In July 2022, Public Allies, a national nonprofit committed to “advancing social justice and equity by engaging and activating the leadership of all people” (para. 1), laid off 30 employees and closed nine of its 22 sites without notice (Rodriguez, 2022).

Ninety-two percent of those employees were people of color; 58% were Black women, according to alumni (Woods, 2002). Ironically, months earlier, Public Allies received a $10 million gift from MacKenzie Scott to support the organization’s Racial Equity Fundraising Campaign (Woods, 2022). Then-CEO Jaime Ernesto Uzeta cited restructuring in an announcement of the changes, but Public Allies program alumni claimed that those laid off were targeted for openly voicing concerns about Uzeta’s negligent oversight of operations and programs (Woods, 2022).

Public Allies supporters and alumni quickly rallied against the changes, creating a website to support affected Public Allies sites and staff. Among other things, they demanded accountability for the CEO’s perceived inability to align with Public Allies’ stated core values and mission. Uzeta resigned a few weeks later (Save Public Allies, 2022).

Public accountability is woven into the fabric of many social structures. Public officials in government are directly accountable to their constituents and must be elected and reelected by those they serve. In the nonprofit sector, organizations are meant to be accountable to their boards, donors, community partners, staff members, grantees, and volunteers. However, the methods for holding a nonprofit organization accountable — for their actions, fiscal choices, community relationships, etc. — have not always been so clear, accessible, or publicized.

That seems to be changing now.

Nonprofits may never be influenced by such direct public accountability measures as elections, but public pressure can be powerful. There are an increasing number of examples — like Public Allies — where nonprofit organizations and their executive staff have failed to reflect their mission in their work, and that misalignment has garnered national media attention.

Other stories have arguably happier endings; “accountability” is not inherently meant to be punitive. It is intended to lead to improvements and growth. At the beginning of 2018, for example, the Washington, D.C.-based Center on Budget and Policy Priorities publicly advocated for a national paid family leave program — but offered their employees only two weeks of paid parental leave. By the end of the year, CBPP’s staff had formed a union and won a new contract guaranteeing 12 weeks of paid family leave (Rosenberg, 2020). In this case, organizational leadership was ultimately seen as supportive of staff and willing to change.

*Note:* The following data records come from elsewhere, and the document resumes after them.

* a-SiC:H with 42 at.% H (modeled as Si40C44H60), reaction Si-C + H2O → Si-OH + H-C of one molecule with one Si-C bond, at one 1.9 Å bond picked for a low transition state, with the attacked Si bonded to 4 C, and the leaving C to 4 Si at angles of 86°, 121° and 122° to the bond, in the product: r2SCAN+rVV10 (remark: the glass is a bond-switching model) QTAIM charge of the attacked Si center 2.86 e, Bader charge q(C) of the leaving atom -2.19 e, net Bader charge on the reacting molecule's O -1.42 e, Bader charge of the transferred hydrogen 0.11 e
* amorphous Zn2SiO4, reaction Si-O + H2O → Si-OH + H-O of one molecule with one Si-O bond, at one 1.62 Å bond picked as typical, with the attacked Si bonded to 4 O, and the leaving O to 1 Si and 2 Zn at angles of 120° and 141° to the bond, at the transition state: r2SCAN+rVV10 (remark: a learned potential made the glass; other bonds change too; the highest of 2 saddles; the attacked bond doesn't fully break) QTAIM charge of the attacked Si center 3.24 e, Bader charge q(O) of the leaving atom -1.47 e, net Bader charge on the reacting molecule's O -1.25 e, Bader charge of the transferred hydrogen 0.64 e
* amorphous Hf2Si2O5N2, reaction Si-N + NH3 → Si-NH2 + H-N of one molecule with one Si-N bond, at one 1.78 Å bond picked for a low transition state and for a low product, with the attacked Si bonded to 3 O and 1 N, and the leaving N to 3 Si at angles of 116° and 120° to the bond, in the product: r2SCAN+rVV10 (remark: a learned potential made the glass; other bonds change too) QTAIM charge of the attacked Si center 3.22 e, Bader charge q(N) of the leaving atom -2.01 e, net Bader charge on the reacting molecule's N -1.69 e, Bader charge of the transferred hydrogen 0.47 e
* a-SiN:H with 20 at.% H (Si44N62H26 model), reaction Si-N + HBr → Si-Br + H-N of one molecule with one Si-N bond, at one 1.74 Å bond picked for a low transition state, with the attacked Si bonded to 4 N, and the leaving N to 1 H and 2 Si at angles of 115° and 124° to the bond, in the product: r2SCAN+rVV10 (remark: the glass is a bond-switching model; the molecule falls apart with no barrier; the attacked bond doesn't fully break) QTAIM charge of the attacked Si center 2.96 e, Bader charge q(N) of the leaving atom -1.71 e, net Bader charge on the reacting molecule's Br -0.66 e, Bader charge of the transferred hydrogen 0.47 e
* hydrogen-free a-SiOC containing 9 at.% carbon (Si42C10O64 cell), reaction Si-C + HF → Si-F + H-C of one molecule with one Si-C bond, at one 1.89 Å bond picked as typical, with the attacked Si bonded to 2 O and 2 C, and the leaving C to 4 Si at angles of 84°, 103° and 112° to the bond, before the molecule comes: r2SCAN+rVV10 (remark: the glass is a bond-switching model) QTAIM charge of the attacked Si center 3.01 e, Bader charge q(C) of the leaving atom -2.68 e
* fluorosilicate glass (SiOF) with 7 atomic percent fluorine (model composition Si36F8O68), reaction Si-O + H2 → Si-H + H-O of one molecule with one Si-O bond, at one 1.63 Å bond picked for a low product, with the attacked Si bonded to 4 O, and the leaving O to 2 Si at an angle of 123° to the bond, at the transition state: r2SCAN+rVV10 (remark: the glass is a bond-switching model) QTAIM charge of the attacked Si center 3.21 e, Bader charge q(O) of the leaving atom -1.53 e, QTAIM charge of the molecule's attacking H atom -0.50 e, Bader charge of the transferred hydrogen 0.45 e
* phosphosilicate glass with one P to eight Si (modelled as Si32P4O74), reaction Si-O + H2 → Si-H + H-O of one molecule with one Si-O bond, at one 1.63 Å bond picked for a low transition state, with the attacked Si bonded to 4 O, and the leaving O to 2 Si at an angle of 127° to the bond, at the transition state: r2SCAN+rVV10 (remark: the glass is a bond-switching model) QTAIM charge of the attacked Si center 3.22 e, Bader charge q(O) of the leaving atom -1.53 e, QTAIM charge of the molecule's attacking H atom -0.53 e, Bader charge of the transferred hydrogen 0.48 e
* amorphous silicon nitride with excess silicon and 13 at.% incorporated H (SiN:H, simulated as Si52N56H16), reaction Si-N + HF → Si-F + H-N of one molecule with one Si-N bond, at one 1.79 Å bond picked for a low product, with the attacked Si bonded to 3 N and 1 Si, and the leaving N to 3 Si at angles of 111° and 128° to the bond, before the molecule comes: r2SCAN+rVV10 (remark: the glass is a bond-switching model) QTAIM charge of the attacked Si center 1.93 e, Bader charge q(N) of the leaving atom -2.28 e
* hydrogenated amorphous silicon carbonitride (SiCN:H) with 39% H (modelled as Si36N22C28H54), reaction Si-C + HBr → Si-Br + H-C of one molecule with one Si-C bond, at one 1.89 Å bond picked for a low transition state, with the attacked Si bonded to 1 H, 2 N and 1 C, and the leaving C to 1 H and 3 Si at angles of 99°, 112° and 124° to the bond, at the transition state: r2SCAN+rVV10 (remark: the glass is a bond-switching model; the highest of 2 saddles) QTAIM charge of the attacked Si center 2.86 e, Bader charge q(C) of the leaving atom -1.93 e, net Bader charge on the reacting molecule's Br -0.50 e, Bader charge of the transferred hydrogen 0.29 e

Further, many nonprofit boards already hold themselves accountable by including community representatives in their decision-making — as staff, volunteers, advisors, and as board members themselves. As more nonprofits and foundations open up their operations to all their stakeholders — embracing greater inclusion, strategies like participatory grantmaking, or changing how they monitor and evaluate their programs — more people will come to expect and wield opportunities for accountability. Whether and how these efforts lead to more significant mission impact has yet to be seen.